▸ **Selected passage**
The total amounts and maturities for our credit card securitizations as of the end of fiscal 2005 were as follows:
Series Type
Initial
Amount
Certificate
Rate Expected Final
Series 2001-2 Term $250,000 Floating November 2006
Series 2003-1 Term $300,000 Fixed January 2008
Series 2003-2 Variable $300,000 Floating June 2006
Series 2004-I Term $ 75,000 Fixed March 2009
Series 2004-II Term $175,000 Floating March 2009
Series 2005-I Term $140,000 Fixed October 2010
Series 2005-I Term $110,000 Floating October 2010
We have been, and will continue to be, particularly reliant on funding from securitization transactions for
our Financial Services business. A failure to renew existing facilities or to add additional capacity on favorable
terms as it becomes necessary could increase our financing costs and potentially limit our ability to grow our
Financial Services business. Unfavorable conditions in the asset-backed securities markets generally, including
the unavailability of commercial bank liquidity support or credit enhancements, such as financial guaranty
insurance, could have a similar effect.
Furthermore, poor performance of our securitized credit card loans, including increased delinquencies and
credit losses, lower payment rates or a decrease in excess spreads below certain thresholds, could result in a
downgrade or withdrawal of the ratings on the outstanding securities issued in our securitization transactions,
cause early amortization of these securities or result in higher required credit enhancement levels. This could
jeopardize our ability to complete other securitization transactions on acceptable terms, decrease our liquidity
and force us to rely on other potentially more expensive funding sources, to the extent available, which would
decrease our profitability.
Certificates of Deposit. We utilize certificates of deposit to partially finance the operating activities of our
bank. Our bank issues certificates of deposit in a minimum amount of $100,000 in various maturities. As of
December 31, 2005, we had $109.5 million of certificates of deposit outstanding with maturities ranging from
January 2006 to June 2015 and with a weighted average effective annual fixed rate of 4.13%. Certificate of
deposit borrowings are subject to regulatory capital requirements.

▸ **Exercise**
Use the passage on credit card securitizations and certificates of deposit to answer these:
(a) What is the expected final date for Series 2003-1?
(b) Which business is described as particularly reliant on funding from securitization transactions?
(c) In what minimum amount does the bank issue certificates of deposit?

▸ **Data extract**
clean Cu(111) single-crystal surface, ordered monolayer of the carboxylic acid C9H18O2 (R-COOH → RCOO* + ½ H2, R = octyl)
functional: BEEF-vdW on rev-vdW-DF2 geometries
remark: not checked against measurements; a small difference, which magnifies errors
differential reaction energy per molecule from 3.64 to 4.55 molecules/nm² (negative = favorable): -1.1 eV
differential reaction energy per molecule from 4.55 to 5.21 molecules/nm² (negative = favorable): 0.1 eV

bare monoclinic HfO2(001), ordered monolayer of the phosphonic acid C11H25O4P (R-PO(OH)2 → RPO3H* + H*, R = 11-hydroxyundecyl, H* on a surface anion)
functional: r²SCAN+rVV10 on rev-vdW-DF2 geometries
remark: not checked against measurements; a small difference, which magnifies errors; at one density or more, includes a rearrangement of the surface; at one density or more, protons moved, so the layer isn't quite the equation's product
differential reaction energy per molecule from 2.53 to 3.79 molecules/nm² (negative = favorable): -4.1 eV

clean (110) facet of Mo, inhibitor layer of p-toluidine (bound by toluidine → C7H8N* + ½ H2), 1.54 nm² cell
functional: RPBE//r²SCAN+rVV10
remark: r2SCAN+rVV10 missed its lab check on layers' densities and losses
mean reaction energy of the molecules added between 0 and 0.7 per nm²: -1.18 eV
mean reaction energy of the molecules added between 0.7 and 1.3 per nm²: -0.73 eV
mean reaction energy of the molecules added between 1.3 and 2 per nm²: 0.28 eV
mean reaction energy of the molecules added between 2 and 2.6 per nm²: 1.95 eV

clean (0001) facet of Ru, inhibitor layer of (diethylamino)trimethylsilane (bound by SiMe3(NEt2) → SiC7H18N* + ½ H2), 1.57 nm² cell
functional: r²SCAN+rVV10
remark: this method missed its lab check on layers' densities and losses; a molecule has in effect broken
mean reaction energy of the molecules added between 0 and 0.6 per nm²: -1.92 eV
mean reaction energy of the molecules added between 0.6 and 1.3 per nm²: -0.76 eV

bare (0001) surface of α-Al2O3, ordered monolayer of the carboxylic acid C13H26O2 (R-COOH → RCOO* + H*, R = dodecyl, H* on a surface anion)
functional: r²SCAN+rVV10 on rev-vdW-DF2 geometries
remark: not checked against measurements; a small difference, which magnifies errors
differential reaction energy per molecule from 2.56 to 3.41 molecules/nm² (negative = favorable): -3.8 eV
differential reaction energy per molecule from 3.41 to 5.11 molecules/nm² (negative = favorable): -2.9 eV

clean (110) facet of W, inhibitor layer of N,N-dimethylaniline (bound by PhNMe2 → C8H10N* + ½ H2), 1.48 nm² cell
functional: RPBE//r²SCAN+rVV10
remark: r2SCAN+rVV10 missed its lab check on layers' densities and losses; its electronic state is in doubt
mean reaction energy of the molecules added between 2 and 2.7 per nm²: 2.77 eV

amorphous SiO2 with 4.1 OH/nm², inhibitor layer of butanoic acid (bound by nPrCOOH + OH* → C4H7O2* + H2O), 1.45 nm² cell
functional: ωB97M-V//r²SCAN+rVV10
remark: r2SCAN+rVV10 missed its lab check on layers' densities and losses; one patch of a glass that a learned potential made; the slab has a lower form
mean reaction energy of the molecules added between 0 and 0.7 per nm²: -0.34 eV
mean reaction energy of the molecules added between 0.7 and 1.4 per nm²: -0.14 eV
mean reaction energy of the molecules added between 1.4 and 2.1 per nm²: 0.13 eV
mean reaction energy of the molecules added between 2.1 and 2.8 per nm²: -0.19 eV
mean reaction energy of the molecules added between 2.8 and 3.4 per nm²: 0.07 eV
mean reaction energy of the molecules added between 3.4 and 4.1 per nm²: 0.36 eV

bare (100) face of TiN, inhibitor layer of 1,2,4-triazole (bound by triazole → C2H2N3* + ½ H2), 1.78 nm² cell
functional: RPBE//r²SCAN+rVV10
remark: r2SCAN+rVV10 missed its lab check on layers' densities and losses
mean reaction energy of the molecules added between 0 and 0.6 per nm²: -1.08 eV
mean reaction energy of the molecules added between 0.6 and 1.1 per nm²: -1.04 eV
mean reaction energy of the molecules added between 1.1 and 1.7 per nm²: -0.70 eV
mean reaction energy of the molecules added between 1.7 and 2.2 per nm²: -1.09 eV
mean reaction energy of the molecules added between 2.2 and 3.4 per nm²: -0.74 eV
mean reaction energy of the molecules added between 3.4 and 3.9 per nm²: -0.69 eV

bare Cu2O(111), ordered monolayer of the sulfonic acid C12H26O3S (R-SO3H → RSO3* + H*, R = dodecyl, H* on a surface anion)
functional: r²SCAN+rVV10 on rev-vdW-DF2 geometries
remark: not checked against measurements; a non-stoichiometric surface may be more stable; a small difference, which magnifies errors; at one density or more, not every molecule is bonded to the surface; at one density or more, protons moved, so the layer isn't quite the equation's product; at one density or more, includes a rearrangement of the surface
differential reaction energy per molecule from 3.23 to 4.84 molecules/nm² (negative = favorable): -1.8 eV

amorphous Si3N4 with 4.3 NH2 and 4.3 NH per nm², inhibitor layer of methanesulfonic acid (bound by MeSO3H + NH2* → CH3SO3* + NH3), 1.16 nm² cell
functional: rev-vdW-DF2//r²SCAN+rVV10
remark: r2SCAN+rVV10 missed its lab check on layers' densities and losses; one patch of a glass that a learned potential made; the slab has a lower form
mean reaction energy of the molecules added between 0 and 0.9 per nm²: -1.02 eV
mean reaction energy of the molecules added between 0.9 and 1.7 per nm²: -0.97 eV
mean reaction energy of the molecules added between 1.7 and 2.6 per nm²: -0.73 eV
mean reaction energy of the molecules added between 2.6 and 3.4 per nm²: -0.75 eV
mean reaction energy of the molecules added between 3.4 and 4.3 per nm²: 0.10 eV

clean anatase TiO2(101) surface, ordered monolayer of the phosphonic acid C8H19O3P (R-PO(OH)2 → RPO3H* + H*, R = octyl, H* on a surface anion)
functional: r²SCAN+rVV10 on rev-vdW-DF2 geometries
remark: not checked against measurements; a small difference, which magnifies errors
differential reaction energy per molecule from 2.58 to 3.45 molecules/nm² (negative = favorable): -2.6 eV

▸ **Solution**
(a) January 2008
(b) The Financial Services business
(c) $100,000